• **Required action**
Your answer must consist of exactly the lines below, starting with the line with "GGA-PBEsol & - & 16.8 \\" and going on through the line with "HSE06+D3 & - & 37.6 \\", and nothing else.

• **Task data**
First-principles data

Formula & Space group & observed & Theory & Remark & Mean atomic volume [Å^3/atom] \\
\hline
cubic vanadium(III) nitride & - & volume 8.77 Å³/atom (diffraction) & DFT-LDA & - & 8.3 \\
Ru3Ir & P-6m2 & - & PET-OMat-S (machine-learned potential) & - & 13.9 \\
Sc5ZrAu4 & P4/mmm & - & SevenNet-l3i5 (machine-learned potential) & - & 20.8 \\
Pd$_{2}$NiSn$_{4}$ & R$\bar{3}$m, #166 & - & PET-OMat-S (machine-learned potential) & - & 20.9 \\
NaScTi$_{2}$O$_{6}$ & R3, #146 & - & GGA-PBEsol & - & 10.8 \\
K$_{3}$ZnH$_{5}$ & I4/mcm, #140 & volume 17.83 Å³/atom (diffraction) & GGA-PBEsol & - & 16.8 \\
Mg4GaSn5 & P4/mmm & - & r²SCAN & - & 23.4 \\
K$_{6}$H$_{4}$ClF & C2/m, #12 & - & vdW-DF3-opt1 & - & 22.1 \\
PdNi$_{5}$Se$_{8}$ & F$\bar{4}$3m, #216 & - & GGA-PBEsol & - & 17.6 \\
Sr$_{5}$Ca$_{2}$ & C2/m, #12 & - & r²SCAN & - & 52.6 \\
LaCuGa & P$\bar{6}$2m, #189 & - & GGA-PBEsol & - & 19.9 \\
Ag$_{2}$TeI$_{6}$ & P$\bar{3}$1m, #162 & - & HSE06+D3 & - & 37.6 \\
La$_{4}$PSeS$_{2}$ & I$\bar{4}$m2, #119 & - & SevenNet-l3i5 (machine-learned potential) & - & 26.8 \\
Mo$_{3}$IrPt$_{2}$ & P2/m, #10 & - & r2SCAN+D3(BJ) & - & 14.8 \\
TaSnSSe$_{3}$ & Pm, #6 & - & r2SCAN+D3(BJ) & - & 24.5 \\
PbGe$_{3}$Te$_{12}$ & I4/mmm, #139 & - & PET-MAD-S 1.6 (machine-learned potential) & - & 30.8 \\
ZrFeGa & P$\bar{6}$2m, #189 & - & GGA-PBEsol & - & 15.1 \\
Au$_{2}$Ag$_{3}$Cu$_{2}$ & Cmmm, #65 & - & PET-OMAD-S (machine-learned potential) & - & 15.3 \\
TaAg$_{4}$ & I4/m, #87 & - & r²SCAN & - & 17.1 \\
ordered In$_{0.125}$Ga$_{0.375}$Al$_{0.5}$Sb$_{0.5}$As$_{0.5}$ & P1, #1 & - & r²SCAN & - & 26.6 \\
Ta$_{2}$Ir$_{2}$AlSb & I$\bar{4}$2d, #122 & - & r2SCAN+D3(BJ)-ATM & - & 18.9 \\
ordered Hf$_{0.5}$Zr$_{0.5}$NiGe & Pmn2$_{1}$, #31 & - & PET-OMat-S (machine-learned potential) & - & 15.5 \\
BaAu$_{2}$F$_{12}$ & P$\bar{4}$m2, #115 & - & HSE06+D3 & - & 17.8 \\
HfSnSe$_{2}$Te$_{2}$ & C2/m, #12 & - & GGA-PBEsol & - & 28.0 \\
Ta3Mo & Immm & - & GGA-PBEsol & - & 17.0 \\
SrAuSn & P-6m2 & SrAuSn (Pnma): volume 25.91 Å³/atom (diffraction) & GGA-PBEsol & - & 26.0 \\
ordered Ba$_{0.5}$Sr$_{1.5}$CuAsO & Pm, #6 & - & GGA-PBEsol & - & 21.4 \\
ZrTaNbMoS$_{8}$ & Pmm2, #25 & - & SCAN+rVV10 & doubtful & 19.9 \\
TiVSi$_{4}$ & C2/m, #12 & - & SevenNet-l3i5 (machine-learned potential) & - & 13.7 \\
MnCuGa & P6$_{3}$/mmc, #194 & - & GGA-PBEsol & - & 12.7 \\
Zr3Ta3SiGe2 & P-6 & - & HISS & - & 18.1 \\
Pd$_{4}$Cu$_{3}$In$_{2}$ & C2/m, #12 & - & PET-MAD-S 1.6 (machine-learned potential) & - & 14.9 \\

• **Solution for this problem**
K$_{3}$ZnH$_{5}$ & I4/mcm, #140 & volume 17.83 Å³/atom (diffraction) & GGA-PBEsol & - & 16.8 \\
Mg4GaSn5 & P4/mmm & - & r²SCAN & - & 23.4 \\
K$_{6}$H$_{4}$ClF & C2/m, #12 & - & vdW-DF3-opt1 & - & 22.1 \\
PdNi$_{5}$Se$_{8}$ & F$\bar{4}$3m, #216 & - & GGA-PBEsol & - & 17.6 \\
Sr$_{5}$Ca$_{2}$ & C2/m, #12 & - & r²SCAN & - & 52.6 \\
LaCuGa & P$\bar{6}$2m, #189 & - & GGA-PBEsol & - & 19.9 \\
Ag$_{2}$TeI$_{6}$ & P$\bar{3}$1m, #162 & - & HSE06+D3 & - & 37.6 \\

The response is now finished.